From the National Center for Public Analysis:
The federal government’s deficit usually rises during recessions, and the depth of the last recession contributed to the red ink. However, the rise in the deficit this time was extraordinary. Why did the federal deficit increase so much more during and after this recession than during and after previous recessions?
A new paper from the Institute for Research on the Economics of Taxation (IRET) examines the 10 U.S. recessions since 1950.
It concludes that an upsurge in federal spending is the primary reason for federal deficits of a magnitude not seen since World War II. [Emphasis added.]
- The federal government was running a budget deficit prior to the recession that officially began in December 2007, but the red ink appeared tolerable relative to the size of the economy.
- The Office of Management and Budget reports that, as a share of gross domestic product (GDP), the deficit was 1.9 percent in fiscal year 2006 and 1.2 percent in fiscal year 2007.
- Because real output was growing faster than the debt, federal debt held by the public was actually declining slightly compared to GDP, from 39.6 percent in 2005 to 36.5 percent in 2006 and 36.2 percent in 2007.
Since then, the federal government deficit has exploded.

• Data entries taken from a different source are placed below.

## In14Zn12N13 (space group P1), (012) surface
ML-DFT (r2SCAN) results
E_surf: 0.67 J m⁻²

## O14Pb5Ti5 (space group P1, No. 1), F replacing O (F_{O})
ML-DD-RSH-CAM results
remark: further charges may be stable
E(1+/0) - E_VBM: 0.89 eV

## a-Al0.92Y0.08O1.5
ML-r2SCAN with HSE06's shift results
remark: a learned potential made the glass; this method failed a lab check
estimated optical band gap E_g from the Tauc plot: 5.75 eV

## Cs3Se4V (space group I-43m, No. 217), (110) face, from the bulk band edges
ML-hybrid DFT (HSE06) results
ionization energy: 4.56 eV

## interface between Ag(001) and Nb2C(0001) (anti-CdI2 type)
ML-r2SCAN+rVV10 results
remark: this method failed a lab check
work of separation W_sep: 3.17 J m⁻²

## MgCrS2 (space group C2/c), interstitial S
ML-r2SCAN+rVV10 with HSE06 band edges results
remark: further charges may be stable
E(0/1−) - E_VBM: 1.56 eV

## Sc2Mn3Br (space group R-3m)
ML-r2SCAN+rVV10 results
bulk modulus K: 57 GPa

## Mn7O12Si (space group C2/c, No. 15)
ML-hybrid DFT (HSE06) results
static k value: 13.5

## Zr2Pt2InSb (space group P-4m2), Pt vacancy
ML-r2SCAN with HSE06 band edges results
remark: further charges may be stable
E(0/1−) - E_VBM: 0.94 eV

## Yb3Be2B4 (space group P-62m)
ML-DFT (r2SCAN) results
formation energy: -0.28 eV per atom

## a-As16Ge43S7Se34
an ML model of a learned potential results
ρ_mass: 4.51 g cm⁻³

## Lu(10-10) [P6_3/mmc]/SnSe(010) [Cmcm] interface
ML-r2SCAN+rVV10 results
remark: this method failed a lab check
work of separation W_sep: 2.14 J m⁻²

## LaAlO3(10-14) [R-3c]/HgCdTe2(100) [P-4m2] [zincblende (110)] interface
ML-r2SCAN+rVV10 results
remark: this method failed a lab check
work of separation W_sep: 0.50 J m⁻²

## O4RaTm2 (space group Cmcm, No. 63), vacant Tm site (Va_{Tm})
ML-hybrid DFT (HSE06) results
remark: further charges may be stable; 4f levels left out
E(1+/0) - E_VBM: 0.70 eV

## C2O14PdZr4 (space group Fmm2, No. 42), (010) face
ML-r2SCAN+rVV10 results
ionization energy: 7.21 eV

## CoCrIr2 (space group Pmmn, No. 59)
ML-DFT (r2SCAN) results
bare plasma frequency ω_pl: 3.87 eV

## In0.25Ga0.75As0.375P0.625/AlP on Si0.75Ge0.25(001)
ML-HSE06 with spin–orbit coupling results
remark: this method failed a lab check
CBO (second layer − the first layer): -0.45 eV

## a-Ge21Sb22Se57
ML-r2SCAN+rVV10 results
remark: a learned potential made the glass
mass density ρ_m: 4.88 g cm⁻³

## Fr3MgNi2F9 (space group P1), (010) surface
ML-DFT (r2SCAN) results
ionization energy: 5.19 eV

## IrO2(110)/arsenene monolayer
ML-r2SCAN+rVV10 results
W_ad (unrelaxed): 2.10 J m⁻²

## Al0.25Ga0.75As0.4375Sb0.5625/Sn0.09375Ge0.90625 heterostructure on a (001) InP substrate
ML-HSE06 with spin–orbit coupling results
remark: this method failed a lab check
CBO (second layer − the first layer): -0.60 eV

## film of NiTe2(0001) [P-3m1] on AlN(10-10) [P6_3mc]
ML-r2SCAN+rVV10 with HSE06 band edges results
remark: this method failed a lab check
n-SBH: 3.32 eV

## InP0.6875As0.3125/GaSb0.3125As0.6875 heterostructure on a (001) InP substrate
ML-HSE06 with spin–orbit coupling results
remark: this method failed a lab check
VBO (first layer − the second layer): -0.56 eV

## Ba0.5Pb0.5Hf0.75Ge0.25O3/Sr0.5Ba0.5TiO3 heterostructure on a (001) KTa0.75Nb0.25O3 substrate
an ML model of a dielectric-dependent hybrid with spin–orbit coupling results
remark: this method failed a lab check
CBO (second layer − the first layer): -1.16 eV

## B6Fe3Sm4 (space group C2/m, No. 12), (B_Fe + Fe_B) defect complex, charge: 0
ML-DFT (r2SCAN) results
antisite pair formation energy (nearby sites): 1.94 eV

## ClNa3O6SrTi2 (space group P2_1, No. 4)
ML-r2SCAN+U results
remark: without LO-TO splitting
maximum zone-center phonon frequency (no LO-TO splitting): 841 cm⁻¹

## AlSb0.9375As0.0625/In0.1875Al0.8125As0.1875Sb0.8125 heterostructure on a (001) GaSb substrate
ML-HSE06 with spin–orbit coupling results
remark: this method failed a lab check
CBO (second layer − the first layer): -0.01 eV

## AuMnPt (space group Imm2, No. 44)
ML-DFT (r2SCAN) results
bare plasma frequency ω_pl: 4.67 eV

## Fm-3m Ag(110) on Ima2 Ca2Al2O5(110)
ML-r2SCAN+rVV10 with HSE06 band edges results
remark: this method failed a lab check
n-SBH: 3.18 eV

## NaO10V4 (space group Cm, No. 8), neutral vacant O site (Va_{O}), O-rich conditions
ML-DFT (r2SCAN) results
formation energy E_f: 1.82 eV

## AgCoO2(10-10) [P6_3/mmc] deposited on AlInP2(100) [P-4m2] [zincblende (110)]
ML-r2SCAN+rVV10 with HSE06 band edges results
VBO (film − the substrate): -0.85 eV

## Bi16GeHg8Pd3 (space group Pm, No. 6)
ML-r2SCAN+rVV10 results
formation energy: 0.00 eV per atom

- Measured as a share of GDP, the deficit was 10 percent in fiscal year 2009, 8.9 percent in 2010, and an estimated 10.9 percent in 2011.
- From 2007 to 2011, federal government debt held by the public will have doubled, from 36.2 percent of GDP to an estimated 72 percent.
The huge deficits of recent years, and the consequent mushrooming of debt, are not long sustainable. The debt crisis that has engulfed Greece illustrates the danger when a government incurs outsized deficits and debt without a credible plan for reducing them, says IRET.